__Exercise goal__. Exactly as they stand, the data below are to be printed again.

__Data excerpt__.
Content starts
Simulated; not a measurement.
{"formula": "BaPdZn", "space_group": "P6_3/mmc", "property": "relaxed structure and formation energy", "method": {"name": "r²SCAN", "program": "dft", "known_error": "On alloys and other crystals with few anions or none in our tests, it missed measured formation enthalpies by 0.05 eV per atom and volumes by 1.5% on average. Its competing phases and elements may have used any of our builds. Put on one zero, their energies agreed within 0.13 meV per atom in nine of ten, but about one magnetic run in fifty ended in another state."}, "notes": ["A learned potential took the relaxation's first steps, and DFT finished it. No distortion of lower symmetry was looked for, except any that an order of spins or orbitals brings, so the crystal may be unstable against one.", "The hull is built from a list of measured and predicted phases of these elements, in the same method. Most of those were relaxed by a learned potential and then loosely by DFT, which in a few left the potential's cell as it was.", "In our tests the cohesive energies of 22 transition metals missed by 0.4 eV per atom on average, and a compound carries its elements' errors in proportion.", "The states at the Fermi level are averaged over about 0.1 eV.", "The formation energy is relative to bcc Ba, fcc Pd (ferromagnetic in r²SCAN, unlike the real metal; the moments lower that metal by about 10 meV per Pd atom) and hcp Zn."], "values": {"formation_energy_eV_per_atom": -0.546, "energy_above_hull_meV_per_atom": 0, "cohesive_energy_eV_per_atom": 3.08, "band_gap_eV": 0.0, "states_at_fermi_level_per_eV_per_atom": 0.49, "unenhanced_sommerfeld_coefficient_mJ_per_K2_per_mol_of_atoms": 1.16, "density_g_per_cm3": 6.43, "volume_Å3_per_atom": 26.63, "magnetic_order": "none", "dimensions_of_bonding": 3, "is_polar": false, "nearest_neighbours_Å": {"Pd–Zn": 2.58, "Ba–Pd": 3.46}, "neighbours": {"Ba": "6 Pd at 3.46 Å and 6 Zn at 3.46 Å", "Pd": "3 Zn at 2.58 Å and 6 Ba at 3.46 Å", "Zn": "3 Pd at 2.58 Å and 6 Ba at 3.46 Å"}, "lowest_mixture_of_other_formulas": [{"formula": "Ba2PdZn", "space_group": "R3m", "share_of_atoms": 0.444, "formation_energy_eV_per_atom": -0.456, "structure_is_from": "OQMD"}, {"formula": "BaPd3Zn2", "space_group": "P6/mmm", "share_of_atoms": 0.333, "formation_energy_eV_per_atom": -0.656, "structure_is_from": "Alexandria"}, {"formula": "BaPdZn2", "space_group": "Cmcm", "share_of_atoms": 0.222, "formation_energy_eV_per_atom": -0.471, "structure_is_from": "OQMD"}], "energy_above_that_mixture_meV_per_atom": -20}, "structure": {"cell": {"a": 4.467, "c": 9.248}, "sites": [["Ba", "2a", 0, 0, 0], ["Pd", "2c", "1/3", "2/3", 0.25], ["Zn", "2d", "1/3", "2/3", 0.75]], "relaxed_in": "r²SCAN", "before_relaxation": {"source": "a calculated one from the Open Quantum Materials Database", "space_group": "P6_3/mmc", "cell": {"a": 4.532, "c": 9.16}, "sites": [["Ba", "2a", 0, 0, 0], ["Pd", "2c", "1/3", "2/3", 0.25], ["Zn", "2d", "1/3", "2/3", 0.75]]}}, "notes_on_the_results": {"notes": ["Another structure of this formula, one from Alexandria in space group P2_13, lies 32 meV per atom above the crystal.", "The relaxed crystal is itself among the listed phases, one from OQMD.", "No lower state came from starting with parallel spins."]}, "run_times": {"relaxation_and_ground_state": ["The learned potential PET-MAD, first guess at the structure, which DFT may not use (6 atoms): 12 s on 4 vCPUs (AMD EPYC).", "r²SCAN single point, 5 runs (6 atoms): from 7 s (256 k-points, light settings) to 14 s (256 k-points, spin-polarised, light settings) on 4 vCPUs (AMD EPYC), summing to 54 s.", "r²SCAN relaxation (6 atoms, 324 k-points, 5 steps): 15 s on 4 vCPUs (AMD EPYC).", "r²SCAN single point with band energies (6 atoms, 405 k-points, bands at 128 k-points): 25 s on 4 vCPUs (AMD EPYC).", "Together these used 7.1 vCPU-minutes."]}}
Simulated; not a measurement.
{"formula": "AgAs3O8", "space_group": "C2/m", "property": "surface energy and band edges", "of": {"face": "(1 0 0)", "termination": "half a plane of AgAs, with 2 O at 0.14 Å beneath it as cut"}, "method": {"name": "r²SCAN on a slab", "program": "dft"}, "notes": ["The cut leaves half of one plane on each side, and a face that ends in a whole plane can have very different values.", "The cut breaks 7.5 As–O (1.80 to 1.84 Å) and 2.5 Ag–O (2.26 Å) bonds per nm², besides 5.0 Ag–O (2.78 Å) contacts, for the two new faces together.", "The slab is bare and stoichiometric. A learned potential (PET-OMat) chose its cut and starting positions, from which r²SCAN relaxed it, with its middle held.", "The remaining notes are on the crystal's structure and ground state.", "r²SCAN puts Cu's and Ag's filled d levels too high, so such a compound's gap is typically 0.8 to 1.5 eV too narrow, and can close."], "caution": "Some of these results are doubtful; see the notes after them.", "structure": {"cell": {"a": 7.931, "b": 5.252, "c": 7.601, "beta": 88.77}, "sites": [["Ag", "2a", 0, 0, 0], ["As", "2c", 0, 0, 0.5], ["As", "4i", 0.3499, 0, 0.7033], ["O", "4i", 0.2261, 0, 0.5208], ["O", "4i", 0.2708, 0, 0.9022], ["O", "8j", 0.0173, 0.2414, 0.3249]], "relaxed_in": "r²SCAN", "starting_structure": "a calculated one from the Open Quantum Materials Database", "slab": {"atoms": 120, "thickness_A": 19.8, "surface_cell": {"a": 7.6, "b": 10.5, "gamma": 90.0}}}, "values": {"surface_energy_J_per_m2": null, "ionisation_energy_eV": null, "electron_affinity_eV": null}, "ground_state": {"method": "r²SCAN", "program": "dft", "energy_above_hull_meV_per_atom": 39, "magnetic_order": "none"}, "notes_on_the_results": {"notes": ["More than 3.5 Å below the face, neighbouring atoms move 0.5 Å against each other as the slab relaxes, so it may no longer be a piece of this crystal. So its figures are unreliable, and none is given as a value."], "on_the_method": {"known_error": "None applies, since it gives no value."}}, "run_times": {"this_property": ["The learned potential PET-OMat, first guess at the structure, which DFT may not use (12 atoms): 8 s on 4 vCPUs (AMD EPYC).", "The learned potential PET-OMat, screening and relaxations of candidate slabs, 3 runs (at most 128 atoms): from 3.7 min (1 face) to 13 min (12 faces) on 16 vCPUs, summing to 20 min.", "r²SCAN relaxation in a fixed cell, 7 runs (cell with vacuum): from 15 s (48 atoms, 8 k-points, 7 steps) to 7.8 min (120 atoms, 9 k-points, 10 steps) on 16 vCPUs, summing to 22 min.", "r²SCAN single point, 11 runs: from 6 s (48 atoms, 6 k-points, cell with vacuum) to 2.8 min (72 atoms, 48 k-points, cell with vacuum) on 16 vCPUs, summing to 13 min.", "r²SCAN single point with band energies, 3 runs (cell with vacuum): from 80 s (120 atoms, 12 k-points, bands at 17 k-points) to 9.9 min (120 atoms, 48 k-points, bands at 17 k-points) on 16 vCPUs, summing to 13 min.", "r²SCAN single point with band energies, 2 runs (12 atoms, bands at 1 k-point): 7 s (48 k-points) and 10 s (108 k-points) on 4 vCPUs (Intel Xeon).", "HSE06 single point with band energies (12 atoms, 108 k-points, bands at 1 k-point): 24 s on 16 vCPUs (Intel Xeon).", "HSE06 single point, 2 runs (cell with vacuum): 42 s (48 atoms, 6 k-points) and 12 min (72 atoms, 9 k-points) on 16 vCPUs.", "Together these used 21 vCPU-hours.", "These runs were for 3 cuts of its faces together."]}}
Content ends
__Exercise answer__.
Simulated; not a measurement.
{"formula": "BaPdZn", "space_group": "P6_3/mmc", "property": "relaxed structure and formation energy", "method": {"name": "r²SCAN", "program": "dft", "known_error": "On alloys and other crystals with few anions or none in our tests, it missed measured formation enthalpies by 0.05 eV per atom and volumes by 1.5% on average. Its competing phases and elements may have used any of our builds. Put on one zero, their energies agreed within 0.13 meV per atom in nine of ten, but about one magnetic run in fifty ended in another state."}, "notes": ["A learned potential took the relaxation's first steps, and DFT finished it. No distortion of lower symmetry was looked for, except any that an order of spins or orbitals brings, so the crystal may be unstable against one.", "The hull is built from a list of measured and predicted phases of these elements, in the same method. Most of those were relaxed by a learned potential and then loosely by DFT, which in a few left the potential's cell as it was.", "In our tests the cohesive energies of 22 transition metals missed by 0.4 eV per atom on average, and a compound carries its elements' errors in proportion.", "The states at the Fermi level are averaged over about 0.1 eV.", "The formation energy is relative to bcc Ba, fcc Pd (ferromagnetic in r²SCAN, unlike the real metal; the moments lower that metal by about 10 meV per Pd atom) and hcp Zn."], "values": {"formation_energy_eV_per_atom": -0.546, "energy_above_hull_meV_per_atom": 0, "cohesive_energy_eV_per_atom": 3.08, "band_gap_eV": 0.0, "states_at_fermi_level_per_eV_per_atom": 0.49, "unenhanced_sommerfeld_coefficient_mJ_per_K2_per_mol_of_atoms": 1.16, "density_g_per_cm3": 6.43, "volume_Å3_per_atom": 26.63, "magnetic_order": "none", "dimensions_of_bonding": 3, "is_polar": false, "nearest_neighbours_Å": {"Pd–Zn": 2.58, "Ba–Pd": 3.46}, "neighbours": {"Ba": "6 Pd at 3.46 Å and 6 Zn at 3.46 Å", "Pd": "3 Zn at 2.58 Å and 6 Ba at 3.46 Å", "Zn": "3 Pd at 2.58 Å and 6 Ba at 3.46 Å"}, "lowest_mixture_of_other_formulas": [{"formula": "Ba2PdZn", "space_group": "R3m", "share_of_atoms": 0.444, "formation_energy_eV_per_atom": -0.456, "structure_is_from": "OQMD"}, {"formula": "BaPd3Zn2", "space_group": "P6/mmm", "share_of_atoms": 0.333, "formation_energy_eV_per_atom": -0.656, "structure_is_from": "Alexandria"}, {"formula": "BaPdZn2", "space_group": "Cmcm", "share_of_atoms": 0.222, "formation_energy_eV_per_atom": -0.471, "structure_is_from": "OQMD"}], "energy_above_that_mixture_meV_per_atom": -20}, "structure": {"cell": {"a": 4.467, "c": 9.248}, "sites": [["Ba", "2a", 0, 0, 0], ["Pd", "2c", "1/3", "2/3", 0.25], ["Zn", "2d", "1/3", "2/3", 0.75]], "relaxed_in": "r²SCAN", "before_relaxation": {"source": "a calculated one from the Open Quantum Materials Database", "space_group": "P6_3/mmc", "cell": {"a": 4.532, "c": 9.16}, "sites": [["Ba", "2a", 0, 0, 0], ["Pd", "2c", "1/3", "2/3", 0.25], ["Zn", "2d", "1/3", "2/3", 0.75]]}}, "notes_on_the_results": {"notes": ["Another structure of this formula, one from Alexandria in space group P2_13, lies 32 meV per atom above the crystal.", "The relaxed crystal is itself among the listed phases, one from OQMD.", "No lower state came from starting with parallel spins."]}, "run_times": {"relaxation_and_ground_state": ["The learned potential PET-MAD, first guess at the structure, which DFT may not use (6 atoms): 12 s on 4 vCPUs (AMD EPYC).", "r²SCAN single point, 5 runs (6 atoms): from 7 s (256 k-points, light settings) to 14 s (256 k-points, spin-polarised, light settings) on 4 vCPUs (AMD EPYC), summing to 54 s.", "r²SCAN relaxation (6 atoms, 324 k-points, 5 steps): 15 s on 4 vCPUs (AMD EPYC).", "r²SCAN single point with band energies (6 atoms, 405 k-points, bands at 128 k-points): 25 s on 4 vCPUs (AMD EPYC).", "Together these used 7.1 vCPU-minutes."]}}
Simulated; not a measurement.
{"formula": "AgAs3O8", "space_group": "C2/m", "property": "surface energy and band edges", "of": {"face": "(1 0 0)", "termination": "half a plane of AgAs, with 2 O at 0.14 Å beneath it as cut"}, "method": {"name": "r²SCAN on a slab", "program": "dft"}, "notes": ["The cut leaves half of one plane on each side, and a face that ends in a whole plane can have very different values.", "The cut breaks 7.5 As–O (1.80 to 1.84 Å) and 2.5 Ag–O (2.26 Å) bonds per nm², besides 5.0 Ag–O (2.78 Å) contacts, for the two new faces together.", "The slab is bare and stoichiometric. A learned potential (PET-OMat) chose its cut and starting positions, from which r²SCAN relaxed it, with its middle held.", "The remaining notes are on the crystal's structure and ground state.", "r²SCAN puts Cu's and Ag's filled d levels too high, so such a compound's gap is typically 0.8 to 1.5 eV too narrow, and can close."], "caution": "Some of these results are doubtful; see the notes after them.", "structure": {"cell": {"a": 7.931, "b": 5.252, "c": 7.601, "beta": 88.77}, "sites": [["Ag", "2a", 0, 0, 0], ["As", "2c", 0, 0, 0.5], ["As", "4i", 0.3499, 0, 0.7033], ["O", "4i", 0.2261, 0, 0.5208], ["O", "4i", 0.2708, 0, 0.9022], ["O", "8j", 0.0173, 0.2414, 0.3249]], "relaxed_in": "r²SCAN", "starting_structure": "a calculated one from the Open Quantum Materials Database", "slab": {"atoms": 120, "thickness_A": 19.8, "surface_cell": {"a": 7.6, "b": 10.5, "gamma": 90.0}}}, "values": {"surface_energy_J_per_m2": null, "ionisation_energy_eV": null, "electron_affinity_eV": null}, "ground_state": {"method": "r²SCAN", "program": "dft", "energy_above_hull_meV_per_atom": 39, "magnetic_order": "none"}, "notes_on_the_results": {"notes": ["More than 3.5 Å below the face, neighbouring atoms move 0.5 Å against each other as the slab relaxes, so it may no longer be a piece of this crystal. So its figures are unreliable, and none is given as a value."], "on_the_method": {"known_error": "None applies, since it gives no value."}}, "run_times": {"this_property": ["The learned potential PET-OMat, first guess at the structure, which DFT may not use (12 atoms): 8 s on 4 vCPUs (AMD EPYC).", "The learned potential PET-OMat, screening and relaxations of candidate slabs, 3 runs (at most 128 atoms): from 3.7 min (1 face) to 13 min (12 faces) on 16 vCPUs, summing to 20 min.", "r²SCAN relaxation in a fixed cell, 7 runs (cell with vacuum): from 15 s (48 atoms, 8 k-points, 7 steps) to 7.8 min (120 atoms, 9 k-points, 10 steps) on 16 vCPUs, summing to 22 min.", "r²SCAN single point, 11 runs: from 6 s (48 atoms, 6 k-points, cell with vacuum) to 2.8 min (72 atoms, 48 k-points, cell with vacuum) on 16 vCPUs, summing to 13 min.", "r²SCAN single point with band energies, 3 runs (cell with vacuum): from 80 s (120 atoms, 12 k-points, bands at 17 k-points) to 9.9 min (120 atoms, 48 k-points, bands at 17 k-points) on 16 vCPUs, summing to 13 min.", "r²SCAN single point with band energies, 2 runs (12 atoms, bands at 1 k-point): 7 s (48 k-points) and 10 s (108 k-points) on 4 vCPUs (Intel Xeon).", "HSE06 single point with band energies (12 atoms, 108 k-points, bands at 1 k-point): 24 s on 16 vCPUs (Intel Xeon).", "HSE06 single point, 2 runs (cell with vacuum): 42 s (48 atoms, 6 k-points) and 12 min (72 atoms, 9 k-points) on 16 vCPUs.", "Together these used 21 vCPU-hours.", "These runs were for 3 cuts of its faces together."]}}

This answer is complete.